Of course, the first question that seems to come up is: how can they do this without securing their private lenders' money on a piece of property? The answer to that is the topic of this note. Traditionally, my students borrow money from private lenders and, in exchange, offer each private lender a promissory note, a mortgage, and follow my system in terms of putting hazard insurance on the properties they are buying with the money. They also have their private lenders send funds directly to a title company or closing agent.
But this new approach to investing is a different kind of investing and requires you to think differently and structure your deals differently. First of all, you're not borrowing money to invest in real estate, something you can secure their money on. When you're buying credit card debt, or car loans, or distressed FDIC loans or other notes, there isn't a street address you can go to or a register of deeds where you can record a mortgage. Often, these investments are pools of grouped-together debt, packaged by their sellers, and many times these pools include forms of debt from issuers that are based in different states. Sometimes, you're buying debt not from the original issuer but from an intermediary company that has repackaged the debt.

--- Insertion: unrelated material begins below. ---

its top.", "rev-vdW-DF2": [-1.52, 0.44, 9.2, 9.7, 10.1], "r²SCAN+rVV10": [-1.64, 0.43, 9.2, 9.8, 10.2], "optB88-vdW": [-1.33, 0.59, 7.5, 8.3, 8.9], "RPBE": [-1.05, 0.91, 4.1, 5.5, 6.6], "log10_prefactor": 13.6}, {"step": "Mo((CH3)3CN)2(N(CH3)2)2* → Mo((CH3)3CN)2(N(CH3)2)2(g)", "rev-vdW-DF2": [4.61, 4.61, -26.3, -17.7, -11.7], "r²SCAN+rVV10": [5.31, 5.31, -33.8, -23.9, -16.9], "optB88-vdW": [4.67, 4.67, -27.0, -18.3, -12.2], "RPBE": [0.75, 0.75, 13.0, 13.1, 13.1], "log10_prefactor": 22.8}], "NH3*": [{"step": "NH3* → NH2* + H*", "values": "as above"}, {"step": "NH3* → NH3(g)", "rev-vdW-DF2": [1.19, 1.19, 3.4, 5.4, 6.7], "r²SCAN+rVV10": [1.3, 1.3, 2.2, 4.4, 5.9], "optB88-vdW": [1.19, 1.19, 3.4, 5.3, 6.7], "RPBE": [0.76, 0.76, 7.9, 9.1, 9.9], "log10_prefactor": 15.8}, {"step": "N(CH3)2* + NH3* → HN(CH3)2* + NH2*", "rev-vdW-DF2": [-0.09, 0.88, 3.7, 5.1, 6.1], "r²SCAN+rVV10": [-0.13, 0.83, 4.2, 5.5, 6.4], "optB88-vdW": [-0.1, 0.92, 3.2, 4.7, 5.8], "RPBE": [-0.14, 0.99, 2.5, 4.1, 5.2], "bonds_at_the_saddle": "N–H 1.35 Å, N–H 1.37 Å", "log10_prefactor": 12.8}], "(CH3)3CN*": [{"step": "(CH3)3CN* → CH3C(CH2)(CH3)N* + H*", "values": "as above"}], "N(CH3)2*": [{"step": "N(CH3)2* → CH3NCH2* + H*", "values": "as above"}, {"step": "N(CH3)2* + NH3* → HN(CH3)2* + NH2*", "values": "as above"}]}, "the_precursor_alone": {"about": "One dose and purge of the precursor on the clean face at 400 °C, in rev-vdW-DF2's simulation.", "gases_given_off_less_taken_up_per_nm2": {"H2(g)": 9.9, "N2(g)": 0.72, "Mo((CH3)3CN)2(N(CH3)2)2(g)": -0.68, "CH3C(CH2)CH3(g)": 0.054}, "left_on_each_nm2": {"C*": 6.3, "N*": 1.3, "C2*": 0.8}, "one_of_its_routes": "Mo((CH3)3CN)2(N(CH3)2)2(g) → Mo(s) + 15 H2(g) + 2 C2* + 8 C* + 4 N*", "steps": [{"step": "Mo((CH3)3CN)2(N(CH3)2)2(g) → Mo((CH3)3CN)2(N(CH3)2)2*", "values": "as above"}, {"step": "Mo((CH3)3CN)2(N(CH3)2)2* → Mo((CH3)3CN)(N(CH3)2)2* + (CH3)3CN*", "values": "as above"}, {"step": "Mo((CH3)3CN)(N(CH3)2)2* → Mo((CH3)3CN)(N(CH3)2)* + N(CH3)2*", "values": "as above"}, {"step": "Mo((CH3)3CN)(N(CH3)2)* → Mo(N(CH3)2)* + (CH3)3CN*", "values": "as above"}, {"step": "(CH3)3CN* → CH3C(CH2)(CH3)N* + H*", "times": "2", "values": "as above"}, {"step": "CH3C(CH2)(CH3)N* → CH3C(CH3)N* + CH2*", "times": "2", "values": "as above"}, {"step": "CH3C(CH3)N* → CH3C(CH2)N* + H*", "times": "2", "values": "as above"}, {"step": "CH3C(CH2)N* → CH3C(CH)N* + H*", "times": "2", "values": "as above"}, {"step": "CH3C(CH)N* → CH3C(C)N* + H*", "times": "2", "values": "as above"}, {"step": "Mo(N(CH3)2)* → Mo* + N(CH3)2*", "values": "as above"}, {"step": "CH3C(C)N* → CH3CC* + N*", "times": "2", "values": "as above"}, {"step": "N(CH3)2* → CH3NCH2* + H*", "times": "2", "values": "as above"}, {"step": "CH3NCH2* → CH3NCH* + H*", "times": "2", "rev-vdW-DF2": [-0.47, 0.46, 9.3, 10.0, 10.5], "r²SCAN+rVV10": [-0.57, 0.52, 8.7, 9.5, 10.1], "optB88-vdW": [-0.45, 0.49, 9.1, 9.8, 10.3], "RPBE": [-0.41, 0.46, 9.4, 10.1, 10.6], "bonds_at_the_saddle": "C–H 1.51 Å", "log10_prefactor": 14.1}, {"step": "CH3NCH* → CH3NC* + H*", "times": "2", "rev-vdW-DF2": [-0.43, 0.51, 9.2, 9.9, 10.5], "r²SCAN+rVV10": [-0.47, 0.58, 8.6, 9.4, 10.0], "optB88-vdW": [-0.44, 0.56, 8.7, 9.5, 10.1], "RPBE": [-0.43, 0.58, 8.5, 9.3, 10.0], "bonds_at_the_saddle": "C–H 1.48 Å", "log10_prefactor": 14.4}, {"step": "CH3CC* → CH2CC* + H*", "times": "2", "values": "as above"}, {"step": "CH2CC* → CHCC* + H*", "times": "2", "values": "as above"}, {"step": "CH3NC* → CH3N* + C*", "times": "2", "rev-vdW-DF2": [-0.62, 0.8, 4.9, 6.3, 7.3], "r²SCAN+rVV10": [-0.72, 0.84, 4.5, 6.0, 7.1], "optB88-vdW": [-0.63, 0.8, 4.9, 6.3, 7.3], "RPBE": [-0.6, 0.84, 4.5, 6.0, 7.1], "bonds_at_the_saddle": "C–N 1.98 Å", "log10_prefactor": 13.4}, {"step": "CHCC* → C2* + CH*", "times": "2", "values": "as above"}, {"step": "CH3N* → CH2N* + H*", "times": "2", "rev-vdW-DF2": [-0.59, 0.46, 8.6, 9.2, 9.7], "r²SCAN+rVV10": [-0.7, 0.48, 8.4, 9.1, 9.5], "optB88-vdW": [-0.48, 0.54, 7.8, 8.5, 9.1], "RPBE": [-0.28, 0.62, 6.9, 7.8, 8.4], "bonds_at_the_saddle": "C–H 1.59 Å", "log10_prefactor": 13.3}, {"step": "CH2N* → HCN* + H*", "times": "2", "rev-vdW-DF2": [-0.39, 0.65, 7.8, 8.8, 9.5], "r²SCAN+rVV10": [-0.5, 0.7, 7.2, 8.3, 9.1], "optB88-vdW": [-0.4, 0.72, 7.1, 8.2, 9.0], "RPBE": [-0.55, 0.71, 7.2, 8.3, 9.1], "bonds_at_the_saddle": "C–H 1.57 Å", "log10_prefactor": 14.5}, {"step": "HCN* → CN* + H*", "times": "2", "rev-vdW-DF2": [-0.42, 0.55, 9.0, 9.8, 10.3], "r²SCAN+rVV10": [-0.51, 0.55, 9.0, 9.8, 10.3], "optB88-vdW": [-0.43, 0.61, 8.3, 9.2, 9.9], "RPBE": [-0.35, 0.68, 7.5, 8.6, 9.3], "bonds_at_the_saddle": "C–H 1.46 Å", "log10_prefactor": 14.6}, {"step": "CN* → C* + N*", "times": "2", "rev-vdW-DF2": [-0.22, 1.1, 1.3, 3.3, 4.7], "r²SCAN+rVV10": [-0.23, 1.22, 0.1, 2.3, 3.9], "optB88-vdW": [-0.23, 1.1, 1.4, 3.4, 4.8], "RPBE": [-0.24, 1.14, 1.0, 3.0, 4.5], "bonds_at_the_saddle": "C–N 2.05 Å", "log10_prefactor": 13.0}, {"step": "CH2* → CH* + H*", "times": "2", "rev-vdW-DF2": [-0.69, 0.33, 10.3, 10.7, 11.1], "r²SCAN+rVV10": [-0.7, 0.4, 9.5, 10.1, 10.5], "optB88-vdW": [-0.67, 0.41, 9.4, 10.0, 10.4], "RPBE": [-0.59, 0.48, 8.7, 9.4, 9.9], "bonds_at_the_saddle": "C–H 1.46 Å", "log10_prefactor": 13.6}, {"step": "CH* → C* + H*", "times": "4", "values": "as above"}, {"step": "2 H* → H2*", "times": "15",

I've learned from my SEC attorney that these types of investments are structured as blind pools. According to a definition by Landmark Partners, a large private equity and real estate investment firm based in Connecticut and Massachusetts, a blind pool is:
When a limited partnership has been formed by several investors pooling their capital and then subsequently looks for investments; virtually all private equity funds, and the majority of private real estate funds, are blind pools.
Now, not all blind pools are limited partnerships; some are housed in LLCs or similar entities. And you can include all kinds of distressed debt into what they invest in. Essentially, a blind pool is simply a company that starts out targeting types of investments, but not necessarily knowing what particular investments they'll make. For example, you may not know what pools of debt will be available, at what price, who issued the debt, its potential risks and benefits, and yet you know you can analyze all this and come up with a business model that makes this a worthwhile investment business.